TASK: Using the review of Basil Twist's Dogugaeshi, explain why the writer was worried about the digital projections and why they turned out not to be a problem. Keep it to one to three sentences.

EXTRACT TO READ:
== Segment start ==
Trying to explain Basil Twist's Dogugaeshi is like trying to explain a falling leaf, or the sunlight spilling through clouds. From a technical standpoint, dogugaeshi means, more or less, "tool" or "method of exchange." It describes the screens, each set behind the other, that are drawn to the side, or lifted, or folded away to reveal the screen beyond, as a way of changing scenes or settings in this traditional style of Japanese puppet theater. The screens are intricately painted, and some are drawn with perspective, to give a sense of great depth. There's no magic to the process itself; it's a simple idea, though sometimes complex in execution. But in that simplicity is where the beauty and magic arises.

Twist's Dogugaeshi revolves entirely around these changes, these shifts, these revelations. It is a study in space, location, and time, and how we experience each, and at the same time is a subtle examination of traditional society in contrast with modern society. One puppet, a beautiful white fox whose multiple tails mark him as a kitsune, a fox spirit of Japanese folklore, is the sole self-aware inhabitant of this ever-changing landscape. At times he's taking you on a tour, showing you around; other times, he's inviting you to his home, a beautiful palatial room that stretches on nearly forever in a succession of smaller and smaller screens. He often shows up in candlelight, which only serves to lift the scenes even further out of the everyday and places them in a realm of dreams, myths, and imagination.

Supporting this feeling of transformed space is the use of projections; for something as traditionally bound as this piece, I worried that these digital projections might be intrusive, but they're subtle and serve only to enhance the feeling of being in different times and places. In addition to projection, music is used to supreme effect, culminating in the live performance of Yumiko Tanaka, who is dressed in traditional garb and sits alongside the performance frame (it's not quite a stage). She not only plays shamisen and koto, but she also sings traditional Japanese music, both solo and in accompaniment with the recorded music she created for this work. It isn't often anyone in the U.S. gets to see a musical performance like that, and in my opinion, I got two incredible shows in one sitting.
== Segment end ==
DATASET RECORDS:
== Segment start ==
{"compound": "polar orthorhombic (Pca21) Hf0.5Zr0.5O2 with Mg on 3.12% of the cation sites and compensating vacancies on 1.56% of the O sites", "system": "(001) film at +1% biaxial strain, one quasi-random Zr16Hf15MgO63 cell, single domain, axis 1 the long one and 3 along the polarization as counted from fluorite", "method": "DFT-r2SCAN", "remark": "not checked against measurements", "elastic constant C44 [GPa]": 82, "elastic constant C55 [GPa]": 70, "elastic constant C66 [GPa]": 107}
{"compound": "gaseous TiF(NMe2)", "system": "name: (dimethylamido)fluorotitanium", "method": "r²SCAN-D4//ωB97X-D3(BJ)", "remark": "not checked against measurements", "vertical ionization energy [eV]": 6.67, "adiabatic ionization energy [eV]": 6.55, "vertical electron affinity [eV]": 0.37, "adiabatic electron affinity [eV]": 0.42, "anion vertical detachment energy [eV]": 0.49}
{"compound": "GaP", "space_group": "F-43m, #216", "system": "stretched along [100], otherwise unconstrained", "method": "DFT-r2SCAN", "remark": "on a k-mesh that may miss the band edges", "calculated band gap (at 12.5% tensile strain) [eV]": 1.05, "calculated band gap (at 15% tensile strain) [eV]": 0.81, "calculated band gap (at 17.5% tensile strain) [eV]": 0.57, "calculated band gap (at 20% tensile strain) [eV]": 0.29, "calculated band gap (at 22.5% tensile strain) [eV]": 0.00, "calculated band gap (at 25% tensile strain) [eV]": 0.00}
{"compound": "Cu", "space_group": "Fm-3m, #225", "system": "(111) cleavage through a layer of substitutional Zn on Cu sites, 4.52 Zn atoms/nm² (1 per 4 primitive surface cells), charge-neutral supercell, cleaved between atomic layers 2.06 Å apart", "method": "DFT-r2SCAN", "remark": "this method missed its lab check", "change in the relaxed work of separation per Zn atom (its segregation energy from the crystal to the new surface, negative if it embrittles) [eV]": -0.28, "relative change in the relaxed work of separation (from the pure crystal's) [%]": -6.4}
{"compound": "OH/H-terminated Si(100)-(2×1) (one of each per dimer, all OH on the same side of the dimer row)", "system": "reacted hexafluorobutadiene (split into C4F5 (on Si) and F (on Si)), coverage 0.85 × 10¹⁴ cm⁻²", "method": "r²SCAN on r²SCAN+rVV10 geometries", "remark": "other products may be lower", "shift of the vacuum level by the adsorbate (relative to the adsorbate-free surface) [eV]": 0.18}
{"compound": "scission of the Si-N bond of Si(NH2)3-N(SiH3)2 (a Si3N4 model cluster) by H2PO4⁻ in aqueous solution", "system": "3 additional explicit water molecules, 1 M etchant, associative mechanism", "method": "PBE0-D3(BJ)/SMD//B3LYP-D4", "remark": "this method missed its lab check", "Gibbs energy of the reactant complex relative to the separated reactants (25 °C) [kJ/mol]": 1.2, "Gibbs energy of the first transition state relative to the separated reactants (Si-O forms, 25 °C) [kJ/mol]": 39.1, "Gibbs energy of the first intermediate relative to the separated reactants (adduct, 25 °C) [kJ/mol]": -16.7, "Gibbs energy of the second transition state relative to the separated reactants (H transfer, 25 °C) [kJ/mol]": 10.6, "Gibbs energy of the second intermediate relative to the separated reactants (adduct, 25 °C) [kJ/mol]": 9.5, "Gibbs energy of the third transition state relative to the separated reactants (Si-N breaks, 25 °C) [kJ/mol]": 13.4}
{"compound": "hydroxylated monoclinic ZrO2(-111), with 4.5 bridging OH per nm²", "system": "reaction O-H* + MoCl5 → O-MoCl4* + HCl at a full inhibitor layer of aniline (bound by aniline + OH* → C6H6N* + H2O; 2.3 per nm²), 1.33 nm² cell, gas at 10 Pa", "method": "transition-state theory on HSE06-D3(BJ)//r²SCAN+rVV10", "remark": "not checked against measurements; from a constrained structure, not a true saddle; the separated products may be too high; with estimated vibrations", "log10 of the net rate per site in s⁻¹, ignoring competing reactions (250 °C)": 0.3, "log10 of the net rate per site in s⁻¹, ignoring competing reactions (400 °C)": 3.0, "log10 of the net rate per site in s⁻¹, ignoring competing reactions (550 °C)": 4.0}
== Segment end ==
RESPONSE TO THE EXERCISE: The writer worried that the digital projections might be intrusive in a piece so bound to tradition. They turned out to be subtle, serving only to enhance the feeling of being in different times and places.